Bidirectional, sequential transfer tests between our research facility and Azure USNC and Azure USSC. Goal here was to test/compare the two and ensure that the behaviors were similar if not identical except for network distance being further b/t us and USSC. Report presentation contains full explanation and details.

100209_HomeNetwork

Basic data transfer tests (bi-directional, sequential) between residential connection (home) and Azure (USNC) and Amazon (USSTD). This data showed less variance b/t the two services (as compared to the lab results) and also showed rather good speed, hinting that the transfers at the lab were suffering for some reason... this led to the isolation of the proxy as a problem and the provision of data to IT to get an exception.

***100208_0800

Data Tests (bi-directional, and sequential) between ORNL workstation and Azure (USNC) and Amazon (USSTD) for the full file range.
NOTE: I believe that this data was hitting the ORNL Proxy Server.

100129_1135

Initial tests in upload transfer tests to both Azure and Amazon. Also represents the first set of data against which the ProcessTransferLogs.ps1 script was run.
NOTE: Needs to be re-run... charts are out of date.
NOTE: I believe that this data was hitting the ORNL Proxy Server.

100120

A continuation of the work started in 100106.
\tracelogs\*.* has the data captured by the code spitting to the local logs and then harvested.
\perflogs\*.* has the data from the various perf counters (proc, mem, etc.)

100110

A continuation of the work started in 100106.
\tracelogs\*.* has the data captured by the code spitting to the local logs and then harvested.
\perflogs\*.* has the data from the various perf counters (proc, mem, etc.)
PerfReport.xlsx calculations and basic charts showing perf usage over time.

100109

A continuation of the work started in 100106.
\tracelogs\*.* this directory is empty.
\perflogs\*.* has the data from the various perf counters (proc, mem, etc.)

100108

A continuation of the work started in 100106.
\b\*.* I don't know/remember what these files represent
\tracelogs\*.* has the data captured by the code spitting to the local logs and then harvested.
\perflogs\*.* has the data from the various perf counters (proc, mem, etc.)

100106

Performed a collection of workflow tasks in Azure (NetCDF - flattened - image generated, table loaded, etc.). These reports and data files show a number of counter values collected during this time. From perf mon values, to inter-Azure transfer rates, etc. Much of this data ended up in the CodeMash presentation.
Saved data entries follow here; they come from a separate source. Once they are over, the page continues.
Zn 9.771 11.676 5.309
Zn 9.939 5.838 5.646
Zn 7.294 7.717 5.64
Zn 4.761 11.489 5.633
O 0.166 2.173 5.695
Zn 2.15 2.174 5.671
O 5.34 2.166 5.689
Zn 7.295 2.188 5.686
O 2.76 5.864 5.688
Zn 4.731 5.855 5.673
O 7.973 5.879 5.691
O 0.169 7.748 5.675
Zn 2.152 7.718 5.658
O 5.34 7.731 5.676
O 2.743 11.467 5.669
O 7.923 11.457 5.694
O 2.743 3.076 7.302
Zn 4.714 3.1 7.302
O 7.946 3.083 7.302
Zn 9.907 3.112 7.301
Zn 2.135 4.946 7.302
O 0.157 4.966 7.302
O 5.358 4.951 7.303
Zn 7.326 4.957 7.302
Zn 9.764 8.262 7.302
O 2.741 8.643 7.302
Zn 4.76 8.614 7.302
O 7.91 8.669 7.302
Zn 2.581 10.528 7.301
O 5.284 10.534 7.302
Zn 7.275 10.531 7.302
O 0.162 2.173 8.909
Zn 2.146 2.174 8.931
O 5.335 2.166 8.915
Zn 7.29 2.19 8.918
O 2.756 5.864 8.916
Zn 4.728 5.854 8.931
O 7.969 5.88 8.914
O 0.165 7.747 8.93
Zn 2.148 7.718 8.944
O 5.336 7.731 8.929
O 2.738 11.466 8.933
O 7.917 11.458 8.911
Zn 9.935 5.837 8.957
Zn 7.29 7.717 8.963
Zn 4.757 11.489 8.971
Zn 9.765 11.677 9.293
O 2.767 3.074 10.536
O 7.98 3.069 10.518
O 5.376 4.942 10.53
Zn 7.343 4.939 10.547
O 0.196 4.959 10.55
O 2.756 8.662 10.532
O 7.959 8.663 10.528
O 0.174 10.518 10.538
O 5.344 10.523 10.542
Zn 4.738 3.089 10.565
Zn 9.945 3.13 10.586
Zn 2.171 4.944 10.561
Zn 4.725 8.654 10.566
Zn 9.919 8.654 10.575
Zn 2.155 10.518 10.573
Zn 7.297 10.501 10.578
O 0.189 2.133 12.132
O 5.391 2.142 12.138
O 7.989 5.864 12.137
O 0.194 7.74 12.149
O 5.389 7.734 12.145
O 7.994 11.451 12.127
Zn 2.163 2.144 12.171
Zn 7.358 2.141 12.157
O 2.799 5.872 12.15
Zn 4.769 5.872 12.169
Zn 9.956 5.883 12.187
Zn 2.165 7.725 12.176
Zn 7.355 7.72 12.172
O 2.779 11.455 12.151
Zn 4.748 11.466 12.185
Zn 9.958 11.453 12.231
O 8.01 3.07 13.743
O 2.814 3.075 13.752
Zn 4.785 3.077 13.781
Zn 9.978 3.076 13.784
O 0.219 4.929 13.754
Zn 2.19 4.933 13.784
O 5.413 4.932 13.752
Zn 7.382 4.928 13.779
O 2.815 8.661 13.757
Zn 4.785 8.663 13.787
O 8.006 8.663 13.751
Zn 9.974 8.655 13.798
O 0.222 10.508 13.777
Zn 2.194 10.515 13.797
O 5.411 10.522 13.754
Zn 7.378 10.52 13.782
O 0.214 2.137 15.354
Zn 2.245 2.126 15.367
O 5.407 2.139 15.356
Zn 7.435 2.124 15.361
O 2.81 5.866 15.362
Zn 4.838 5.88 15.366
O 8.005 5.865 15.355
Zn 10.034 5.876 15.371
O 0.213 7.718 15.365
Zn 2.243 7.708 15.37
O 5.406 7.723 15.36
Zn 7.434 7.707 15.366
O 2.813 11.458 15.366
Zn 4.841 11.471 15.372
O 8.006 11.455 15.355
Zn 10.034 11.472 15.385
Zn 0.248 3.085 17.087
O 2.273 3.075 17.071
Zn 5.444 3.086 17.086
O 7.47 3.073 17.067
Zn 2.846 4.918 17.09
O 4.872 4.928 17.072
Zn 8.037 4.918 17.087
O 10.063 4.926 17.074
Zn 0.247 8.67 17.092
O 2.273 8.663 17.073
Zn 5.442 8.67 17.09
O 7.469 8.659 17.07
Zn 2.848 10.505 17.093
O 4.874 10.515 17.073
Zn 8.034 10.504 17.087
O 10.062 10.512 17.079
Zn 0.282 5.863 18.674
O 2.251 5.868 18.676
Zn 5.477 5.865 18.674
O 7.447 5.867 18.676
Zn 2.88 7.724 18.674
O 4.849 7.721 18.677
Zn 8.074 7.724 18.673
O 10.043 7.719 18.677
Zn 0.282 11.451 18.677
O 2.252 11.456 18.677
Zn 5.478 11.453 18.675
O 7.447 11.456 18.675
Zn 2.881 13.312 18.67
O 4.851 13.31 18.673
Zn 8.074 13.312 18.671
O 10.044 13.307 18.671
Zn 0.286 3.072 20.275
O 2.254 3.071 20.282
Zn 5.482 3.074 20.279
O 7.45 3.07 20.285
Zn 2.883 4.929 20.281
O 4.852 4.932 20.287
Zn 8.078 4.929 20.283
O 10.047 4.929 20.287
Zn 0.285 8.659 20.282
O 2.254 8.658 20.285
Zn 5.481 8.661 20.282
O 7.449 8.658 20.286
Zn 2.883 10.516 20.282
O 4.851 10.519 20.286
Zn 8.078 10.516 20.282
O 10.046 10.516 20.286
Zn 0.284 5.865 21.892
O 2.253 5.869 21.893
Zn 5.48 5.866 21.892
O 7.45 5.866 21.897
Zn 2.883 7.724 21.89
O 4.852 7.722 21.895
Zn 8.075 7.724 21.894
O 10.044 7.719 21.893
Zn 0.284 11.451 21.89
O 2.254 11.457 21.894
Zn 5.48 11.453 21.891
O 7.449 11.456 21.895
Zn 2.885 13.311 21.884
O 4.854 13.31 21.893
Zn 8.075 13.312 21.893
O 10.045 13.307 21.886
Zn 0.258 3.091 23.455
O 2.28 3.077 23.49
Zn 5.448 3.088 23.472
O 7.475 3.072 23.504
Zn 2.852 4.921 23.473
O 4.877 4.931 23.502
Zn 8.042 4.918 23.481
O 10.07 4.93 23.503
Zn 0.252 8.67 23.471
O 2.276 8.661 23.496
Zn 5.446 8.672 23.478
O 7.472 8.658 23.504
Zn 2.851 10.502 23.473
O 4.876 10.517 23.498
Zn 8.037 10.502 23.476
O 10.064 10.511 23.494

The defect with the wall at one place (O119Zn120, charge +2), relaxed in r2SCAN+rVV10:
239
Lattice="10.3901 0 0 0 11.1751 0 -0.0021 2.7935 24.3539" pbc="T T T"
O 2.773 3.076 0.854
Zn 4.8 3.085 0.856
O 7.969 3.077 0.853
Zn 9.997 3.084 0.855
O 0.178 4.926 0.858
Zn 2.205 4.92 0.861
O 5.37 4.928 0.856
Zn 7.398 4.92 0.86
O 2.773 8.663 0.856
Zn 4.8 8.671 0.861
Relaxed structures from a DFT study of Al in place of Hf paired with a vacancy of O at the 180° domain wall on (100) in polar orthorhombic (Pca21) Hf0.5Zr0.5O2

They can include metastable forms and reference structures, such as a clean host or a free molecule. Learned potentials proposed many of the starting structures, and made any amorphous part.

The defect with the wall at one place (AlHf31O127Zr32, charge +1), relaxed in r2SCAN+rVV10:
191
Lattice="5.0629 5.039 0 -5.0629 5.039 0 -0.0854 -0.0874 41.9046" pbc="T T T"
Hf 0.054 4.98 0.163
Hf 0.056 10.018 0.162
O -2.883 5.825 0.572
O 2.174 5.827 0.573
O -1.277 3.47 1.237
O -1.277 8.509 1.24
O 1.237 3.633 1.351
O 1.237 8.672 1.35
O -0.528 0.843 1.907
O -0.527 5.881 1.91
Zr -2.464 4.939 2.446
Zr 2.598 4.939 2.446
Hf 0.026 2.604 2.778
Hf 0.026 7.643 2.779
O -3.148 6.687 3.218
O 1.915 6.687 3.219
O -1.211 3.974 3.845
O 3.852 3.975 3.845
O -3.761 3.959 3.986
O 1.302 3.959 3.986
O -0.633 1.594 4.506
O -0.633 6.633 4.507
Zr -2.49 2.584 5.059
Zr 2.572 2.585 5.059
Hf 0.044 4.926 5.398
Hf 0.044 9.965 5.398
O -3.176 5.898 5.877
O 1.887 5.897 5.877
O -1.212 3.55 6.452
O -1.212 8.589 6.452
O 1.303 3.554 6.619
O 1.303 8.593 6.619
O -0.638 0.881 7.137
O -0.637 5.92 7.137
Zr -2.484 4.921 7.685
Zr 2.579 4.921 7.685
Hf 0.046 2.58 8.021
Hf 0.046 7.619 8.021
O -3.178 6.641 8.513
O 1.885 6.641 8.513
O -1.211 3.941 9.079
O 3.852 3.941 9.079
O -3.756 3.945 9.246
O 1.306 3.945 9.246
O -0.63 1.571 9.772
O -0.63 6.61 9.772
Zr -2.485 2.562 10.307
Zr -2.485 7.6 10.307
Hf 0.05 4.906 10.646
Hf 0.05 9.945 10.646
O -3.166 5.872 11.142
O 1.897 5.872 11.142
O -1.207 3.535 11.707
O -1.207 8.574 11.707
O 1.307 3.525 11.863
O 1.307 8.563 11.863
O -0.613 0.849 12.422
O -0.613 5.888 12.422
Zr -2.48 4.898 12.93
Zr 2.583 4.898 12.93
Hf 0.059 2.564 13.268
Hf 0.058 7.603 13.268
O -3.133 6.651 13.747
O 1.929 6.651 13.748
O -1.216 3.901 14.344
O 3.847 3.901 14.344
O -3.763 3.953 14.459
O 1.301 3.953 14.459
O -0.514 1.599 15.103
O -0.515 6.638 15.104
Zr -2.489 2.534 15.541
Zr -2.49 7.573 15.542
Hf 0.082 4.867 15.874
Hf 0.08 9.906 15.873
O -2.861 5.716 16.267
O 2.204 5.715 16.267
O 1.214 3.305 17.028
O -1.302 3.633 17.024
O 1.214 8.344 17.028
O -1.302 8.671 17.026
O 0.199 0.696 17.755
O 0.202 5.736 17.755
Zr -2.7 4.869 18.155
Zr 2.365 4.872 18.156
Hf -0.136 2.538 18.483
Hf -0.134 7.577 18.485
O -2.102 6.662 18.913
O 2.961 6.665 18.91
O -3.926 3.941 19.591
O 1.137 3.939 19.59
O -1.384 3.897 19.717
O 3.681 3.893 19.721
O 0.507 1.577 20.268
O 0.505 6.616 20.268
Zr 2.396 2.53 20.757
Zr 2.395 7.571 20.762
Hf -0.122 4.872 21.095
Hf -0.121 9.916 21.103
O 3.084 5.838 21.597
O -1.966 5.85 21.61
O 1.143 3.504 22.189
O 1.138 8.542 22.186
O -1.373 3.497 22.352
O -1.382 8.542 22.364
O 0.578 0.834 22.869
O 0.573 5.863 22.865
Zr -2.639 4.873 23.389
Zr 2.411 4.868 23.383
Hf -0.081 2.549 23.724
Hf -0.104 7.569 23.719
O 3.168 6.564 24.244
O -1.925 6.567 24.3
O -3.9 3.875 24.794
O 1.173 3.886 24.823
O -1.354 3.911 24.98
O 3.705 3.869 25.012
O 0.611 1.512 25.489
O 0.625 6.55 25.451
Zr 2.445 2.509 26.048
Zr 2.47 7.504 25.965
Hf -0.096 9.893 26.338
Hf -0.068 4.903 26.381
O 3.155 5.77 26.888
O -1.892 5.874 27.015
O 1.191 3.546 27.442
O 1.202 8.528 27.378
O -1.351 3.437 27.537
O -1.243 8.421 27.763
O 0.66 0.884 28.048
O 0.624 5.986 28.069
Zr -2.719 4.723 28.535
Zr 2.442 4.846 28.675
Al 0.138 7.597 28.804
Hf -0.116 2.528 28.957
O 3.189 6.568 29.522
O 0.996 8.895 29.88
O 1.033 3.928 30.044
O -1.497 4.004 30.125
O 3.526 3.774 30.261
O 0.412 6.633 30.508
O 0.719 1.471 30.595
Zr 2.273 7.628 31.219
Zr 2.248 2.688 31.433
Hf 4.816 4.914 31.505
Hf -0.213 5.018 31.535
O 3.009 5.927 32.042
O -2 5.97 31.968
O 1.014 8.659 32.554
O 1.007 3.653 32.678
O -1.498 3.596 32.756
O 3.581 3.648 32.872
O 0.5 0.979 33.22
O 0.506 6.037 33.238
Zr -2.755 4.972 33.834
Zr 2.317 5.01 33.918
Hf -0.223 2.634 34.211
Hf -0.215 7.673 34.217
O -2.049 6.686 34.646
O 3.028 6.71 34.684
O -4.012 4.003 35.213
O 1.043 4.003 35.253
O -1.47 4.011 35.4
O 3.592 3.993 35.444
O 0.474 1.619 35.914
O 0.485 6.658 35.918
Zr -2.733 2.639 36.505
Zr 2.323 2.62 36.503
Hf -0.201 4.965 36.839
Hf 4.857 4.971 36.843
O -2.046 5.934 37.299
O 3.017 5.943 37.304
O 1.06 3.596 37.876
O 1.058 8.643 37.867
O -1.458 3.583 38.014
O 3.601 3.584 38.025
O 0.446 0.902 38.592
O 0.444 5.94 38.59
Zr -2.704 4.957 39.124
Zr 2.359 4.956 39.124
Hf -0.224 2.625 39.46
Hf -0.227 7.663 39.458
O -2.177 6.757 39.893
O 2.889 6.758 39.895
O -3.915 3.896 40.511
O 1.148 3.898 40.515
O -1.371 4.116 40.617
O 3.691 4.115 40.622
O 0.121 1.698 41.249
O 0.114 6.738 41.25
Zr -2.702 2.563 41.742
Zr 2.362 2.563 41.743

The defect with the wall at one place (AlHf31O127Zr32, charge +1), relaxed in r2SCAN+rVV10:
191
Lattice="5.0629 5.039 0 -5.0629 5.039 0 -0.0854 -0.0874 41.9046" pbc="T T T"
Hf 0.092 4.926 0.159
Hf 0.09 9.964 0.159
O -2.843 5.771 0.6
O 2.221 5.77 0.599
O -1.254 3.41 1.265
O -1.253 8.448 1.264
O 1.263 3.579 1.377
O 1.263 8.618 1.378
O -0.495 0.781 1.936
O -0.495 5.82 1.935
Zr -2.44 4.885 2.439
Zr 2.623 4.887 2.44
Hf 0.041 2.553 2.771
Hf 0.043 7.591 2.774
O -3.136 6.628 3.25
O 1.933 6.633 3.249
O -1.2 3.916 3.869
O 3.865 3.918 3.865
O -3.749 3.91 4.018
O 1.311 3.909 4.013
O -0.627 1.546 4.533
O -0.629 6.579 4.531
Zr -2.488 7.564 5.047
Zr -2.484 2.529 5.055
Hf 0.038 4.867 5.395
Hf 0.046 9.919 5.396
O -3.184 5.856 5.923
O 1.871 5.851 5.906
O -1.219 3.505 6.482
O -1.22 8.549 6.461
O 1.296 3.49 6.65
O 1.299 8.547 6.654
O -0.659 0.838 7.163
O -0.663 5.877 7.157
Zr -2.493 4.876 7.693
Zr 2.562 4.869 7.668
Hf 0.023 2.536 8.037
Hf 0.012 7.584 7.997
O 1.834 6.584 8.532
O -3.229 6.559 8.598
O -1.236 3.883 9.117
O 3.825 3.883 9.07
O -3.78 3.909 9.3
O 1.288 3.908 9.269
O -0.685 1.511 9.807
O -0.676 6.57 9.766
Zr 2.551 2.542 10.311
Zr 2.509 7.499 10.269
Hf 0.038 4.927 10.655
Hf -0.005 9.877 10.665
O 1.884 5.792 11.162
O -3.218 5.869 11.358
O -1.305 8.622 11.644
O -1.312 3.519 11.731
O 1.241 3.425 11.893
O 1.197 8.373 11.921
O -0.588 0.831 12.447
O -0.586 5.917 12.403
Zr -2.538 4.7 12.861
Zr 2.634 4.77 12.947
Hf -0.109 2.616 13.22
Al 0.365 7.244 13.262
O 1.962 6.532 13.785
O -1.201 4.007 14.324
O 1.366 3.569 14.442
O -3.766 3.879 14.408
O 3.804 4.114 14.502
O -0.53 6.688 14.855
O -0.564 1.644 14.994
Zr -2.455 2.588 15.567
Zr -2.23 7.692 15.69
Hf -4.966 4.964 15.841
Hf 0.13 4.936 15.852
O -3.083 5.908 16.112
O 1.927 5.901 16.363
O -1.129 3.594 16.907
O -1.101 8.646 17.042
O -3.679 3.603 17.083
O 1.39 3.621 17.119
O -0.621 6.013 17.486
O -0.574 0.937 17.588
Zr -2.41 4.953 18.14
Zr 2.648 4.976 18.218
Hf 0.11 2.62 18.492
Hf 0.118 7.666 18.544
O -3.102 6.682 18.914
O 1.935 6.688 18.981
O -1.156 4.002 19.518
O 3.916 3.995 19.586
O -3.698 3.988 19.714
O 1.365 3.974 19.733
O -0.577 1.622 20.22
O -0.592 6.632 20.199
Zr -2.426 2.618 20.809
Zr -2.433 7.647 20.807
Hf -4.967 4.96 21.143
Hf 0.102 4.953 21.142
O -3.126 5.928 21.595
O 1.934 5.934 21.602
O -1.159 3.586 22.168
O -1.164 8.613 22.179
O 1.352 3.586 22.347
O 1.353 8.627 22.343
O -0.592 0.916 22.858
O -0.589 5.956 22.853
Zr -2.441 4.955 23.433
Zr 2.62 4.953 23.434
Hf 0.093 2.611 23.769
Hf 0.092 7.651 23.767
O -3.13 6.679 24.228
O 1.933 6.679 24.23
O -1.172 3.976 24.8
O 3.891 3.978 24.806
O -3.72 3.982 24.962
O 1.342 3.98 24.964
O -0.579 1.615 25.507
O -0.582 6.652 25.505
Zr -2.451 2.603 26.055
Zr 2.612 2.603 26.057
Hf -4.977 4.942 26.391
Hf 0.086 4.942 26.391
O -3.105 5.887 26.838
O 1.957 5.887 26.839
O -1.19 3.591 27.436
O -1.19 8.629 27.437
O 1.323 3.546 27.559
O 1.323 8.585 27.558
O -0.499 0.856 28.191
O -0.499 5.895 28.191
Zr -2.472 4.948 28.669
Zr 2.591 4.948 28.669
Hf 0.106 2.619 28.995
Hf 0.106 7.658 28.996
O -2.857 6.802 29.36
O 2.206 6.803 29.36
O -1.292 3.839 30.113
O 3.771 3.839 30.114
O -3.838 4.168 30.13
O 1.225 4.168 30.131
O 0.2 1.729 30.847
O 0.2 6.768 30.847
Zr -2.687 2.591 31.282
Zr 2.376 2.591 31.282
Hf -0.134 4.928 31.606
Hf 4.929 4.928 31.606
O -2.105 5.829 32.001
O 2.957 5.829 32.001
O 1.132 3.51 32.69
O 1.132 8.549 32.69
O -1.385 3.56 32.804
O -1.385 8.599 32.804
O 0.496 0.836 33.367
O 0.495 5.875 33.367
Zr -2.678 4.907 33.883
Zr 2.384 4.907 33.883
Hf -0.141 2.574 34.22
Hf -0.141 7.612 34.22
O -2.005 6.648 34.68
O 3.058 6.648 34.68
O -3.944 3.94 35.288
O 1.119 3.94 35.288
O -1.399 3.94 35.433
O 3.664 3.94 35.433
O 0.522 1.575 35.977
O 0.522 6.614 35.977
Zr -2.675 2.56 36.5
Zr 2.388 2.56 36.5
Hf -0.138 4.899 36.844
Hf 4.925 4.899 36.844
O -1.997 5.863 37.327
O 3.066 5.863 37.327
O 1.119 3.533 37.91
O 1.119 8.572 37.91
O -1.403 3.512 38.037
O -1.403 8.551 38.037
O 0.493 0.829 38.631
O 0.493 5.868 38.631
Zr -2.652 4.892 39.117
Zr 2.41 4.892 39.117
Hf -0.171 2.562 39.456
Hf -0.17 7.602 39.456
O -2.124 6.694 39.924
O 2.938 6.694 39.923
O -3.874 3.845 40.542
O 1.189 3.844 40.541
O -1.331 4.051 40.643
O 3.731 4.051 40.643
O 0.173 1.648 41.279
O 0.175 6.687 41.279
Zr -2.668 2.508 41.733
Zr 2.396 2.509 41.734

The defect with the wall at one place (AlHf31O127Zr32, charge +1), relaxed in r2SCAN+rVV10:
191
Lattice="5.0629 5.039 0 -5.0629 5.039 0 -0.0854 -0.0874 41.9046" pbc="T T T"
Hf -4.984 4.962 0.164
Hf 0.078 4.962 0.164
O -2.859 5.809 0.586
O 2.203 5.809 0.586
O -1.255 3.45 1.25
O -1.255 8.489 1.25
O 1.26 3.615 1.362
O 1.26 8.654 1.362
O -0.502 0.822 1.921
O -0.502 5.861 1.922
Zr -2.44 4.92 2.446
Zr 2.623 4.92 2.446
Hf 0.05 2.585 2.779
Hf 0.05 7.624 2.779
O -3.123 6.667 3.232
O 1.939 6.667 3.232
O -1.186 3.954 3.856
O 3.877 3.954 3.856
O -3.736 3.941 3.997
O 1.326 3.941 3.997
O -0.607 1.575 4.52
O -0.607 6.614 4.52
Zr -2.465 2.564 5.059
Zr -2.465 7.603 5.059
Hf 0.069 4.906 5.399
Hf 0.069 9.945 5.399
O -3.15 5.878 5.891
O 1.913 5.877 5.891
O -1.186 3.531 6.463
O -1.186 8.57 6.463
O 1.329 3.532 6.629
O 1.329 8.571 6.629
O -0.611 0.86 7.151
O -0.611 5.899 7.151
Zr -2.458 4.901 7.684
Zr 2.605 4.901 7.684
Hf 0.072 2.561 8.021
Hf 0.072 7.599 8.021
O -3.152 6.62 8.527
O 1.911 6.62 8.526
O -1.184 3.92 9.089
O 3.879 3.92 9.089
O -3.729 3.926 9.255
O 1.333 3.926 9.255
O -0.602 1.552 9.785
O -0.602 6.591 9.786
Zr -2.458 2.54 10.306
Zr -2.458 7.579 10.307
Hf 0.077 4.884 10.646
Hf 0.076 9.923 10.646
O -3.139 5.852 11.155
O 1.924 5.851 11.155
O -1.179 3.515 11.718
O -1.179 8.554 11.719
O 1.334 3.501 11.872
O 1.336 8.541 11.871
O -0.585 0.826 12.435
O -0.585 5.867 12.436
Zr -2.453 4.876 12.927
Zr 2.61 4.877 12.929
Hf 0.085 2.544 13.268
Hf 0.087 7.585 13.267
O -3.106 6.629 13.761
O 1.958 6.63 13.759
O -1.189 3.877 14.353
O 3.876 3.882 14.358
O -3.733 3.936 14.47
O 1.326 3.933 14.468
O -0.485 1.575 15.117
O -0.483 6.623 15.111
Zr -2.463 2.508 15.544
Zr -2.458 7.552 15.535
Hf 0.094 4.845 15.869
Hf 0.114 9.885 15.879
O -2.803 5.695 16.282
O 2.219 5.693 16.284
O 1.246 3.283 17.038
O -1.272 3.595 17.033
O 1.242 8.318 17.037
O -1.279 8.654 17.045
O 0.257 0.678 17.764
O 0.207 5.707 17.758
Zr -2.663 4.844 18.162
Zr 2.374 4.832 18.153
Hf -0.091 2.521 18.487
Hf -0.114 7.553 18.482
O 3.019 6.621 18.912
O -2.076 6.627 18.977
O -3.897 3.905 19.594
O 1.167 3.913 19.614
O -1.355 3.889 19.721
O 3.702 3.852 19.752
O 0.557 6.585 20.236
O 0.532 1.547 20.28
Zr 2.448 7.504 20.713
Zr 2.419 2.514 20.798
Hf -0.085 4.894 21.134
Hf -0.113 9.882 21.096
O 3.109 5.749 21.611
O -1.938 5.855 21.73
O 1.174 3.532 22.21
O 1.188 8.507 22.151
O -1.366 3.436 22.284
O -1.26 8.417 22.511
O 0.629 0.866 22.811
O 0.582 5.966 22.833
Zr -2.734 4.718 23.286
Zr 2.422 4.842 23.426
Al 0.125 7.593 23.558
Hf -0.132 2.526 23.709
O 3.162 6.571 24.259
O 0.983 8.898 24.641
O 1.02 3.929 24.8
O -1.509 4.001 24.876
O 3.512 3.773 25.01
O 0.699 1.476 25.348
O 0.4 6.637 25.263
Zr 2.261 7.628 25.97
Zr 2.235 2.688 26.184
Hf 4.806 4.911 26.255
Hf -0.224 5.018 26.285
O -2.013 5.97 26.715
O 3.001 5.928 26.79
O 1.004 8.658 27.309
O 0.995 3.654 27.43
O -1.508 3.6 27.511
O 3.569 3.649 27.625
O 0.494 0.979 27.968
O 0.499 6.037 27.986
Zr -2.766 4.974 28.587
Zr 2.305 5.013 28.669
Hf -0.231 2.635 28.96
Hf -0.222 7.674 28.966
O -2.051 6.683 29.399
O 3.025 6.707 29.436
O -4.021 4.005 29.964
O 1.034 4.004 30.003
O -1.479 4.005 30.161
O 3.582 3.988 30.204
O 0.477 1.616 30.653
O 0.489 6.654 30.657
Zr -2.739 2.637 31.261
Zr 2.315 2.618 31.258
Hf -0.208 4.968 31.587
Hf 4.85 4.974 31.591
O -2.037 5.946 32.055
O 3.026 5.955 32.06
O 1.05 3.594 32.623
O 1.048 8.64 32.613
O -1.463 3.601 32.798
O 3.598 3.603 32.809
O 0.491 0.935 33.301
O 0.488 5.972 33.3
Zr -2.73 4.968 33.885
Zr 2.332 4.967 33.885
Hf -0.198 2.623 34.219
Hf -0.201 7.661 34.217
O -2.03 6.683 34.688
O 3.035 6.684 34.689
O -3.998 3.984 35.25
O 1.065 3.985 35.255
O -1.451 3.99 35.423
O 3.612 3.988 35.428
O 0.491 1.612 35.943
O 0.49 6.652 35.944
Zr -2.717 2.607 36.506
Zr 2.346 2.608 36.508
Hf -0.182 4.951 36.845
Hf 4.881 4.95 36.845
O -2.028 5.916 37.316
O 3.034 5.916 37.317
O 1.08 3.583 37.889
O 1.08 8.622 37.887
O -1.438 3.562 38.026
O -1.439 8.601 38.028
O 0.465 0.881 38.607
O 0.465 5.92 38.608
Zr -2.682 4.937 39.125
Zr 2.381 4.938 39.125
Hf -0.201 2.608 39.46
Hf -0.201 7.646 39.461
O -2.151 6.738 39.907
O 2.912 6.739 39.907
O -3.893 3.88 40.527
O 1.17 3.88 40.527
O -1.35 4.096 40.63
O 3.713 4.096 40.631
O 0.145 1.683 41.262
O 0.145 6.721 41.262
Zr -2.679 2.546 41.743
Zr 2.384 2.546 41.743

The defect with the wall at one place (AlHf31O127Zr32, charge +1), relaxed in r2SCAN+rVV10:
191
Lattice="5.0629 5.039 0 -5.0629 5.039 0 -0.0854 -0.0874 41.9046" pbc="T T T"
Hf -4.972 4.962 0.162
Hf 0.091 4.962 0.162
O -2.845 5.811 0.581
O 2.217 5.811 0.581
O -1.243 3.456 1.248
O -1.243 8.495 1.248
O 1.272 3.62 1.36
O 1.272 8.659 1.36
O -0.49 0.829 1.918
O -0.49 5.868 1.919
Zr -2.431 4.931 2.443
Zr 2.632 4.931 2.443
Hf 0.058 2.594 2.776
Hf 0.058 7.633 2.776
O -3.116 6.679 3.229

For specific queries used, check the EverNote logs from around that time period.
\tracelogs\*.* has the data captured by the code spitting to the local logs and then harvested.
\perflogs\*.* has the data from the various perf counters (proc, mem, etc.)

091221

More uploading of NetCDF files to Azure.
7_Headers.txt large file of HTTP headers captured during the transfers. has file size (length) and xfer duration data.
DirListing.txt - source files being used for the transfer
Reports.csv - raw data collected during the transfer tests
Reports.xlsx - Calculations and basic charts from results
*.png - charts illustrating various aspects of the results.

091218

I was uploading files to Azure and timing them. These were NetCDF files from IPCC.
ConsoleOutput.txt - Console dump of the testing operations
DirListing.txt - shows the files in the directory that I was attempting to upload
UploadTransferReportRaw.csv - simple CSV data of transfer details (file, size, duration, MS)
UploadTransferReports.xlsx - caluclations and basic charts detailing transfer results
UploadTransferReports01.csv - Sames as UploadTransferReportsRaw.csv but includes seconds, bits, rate fields, etc. (xfer fields).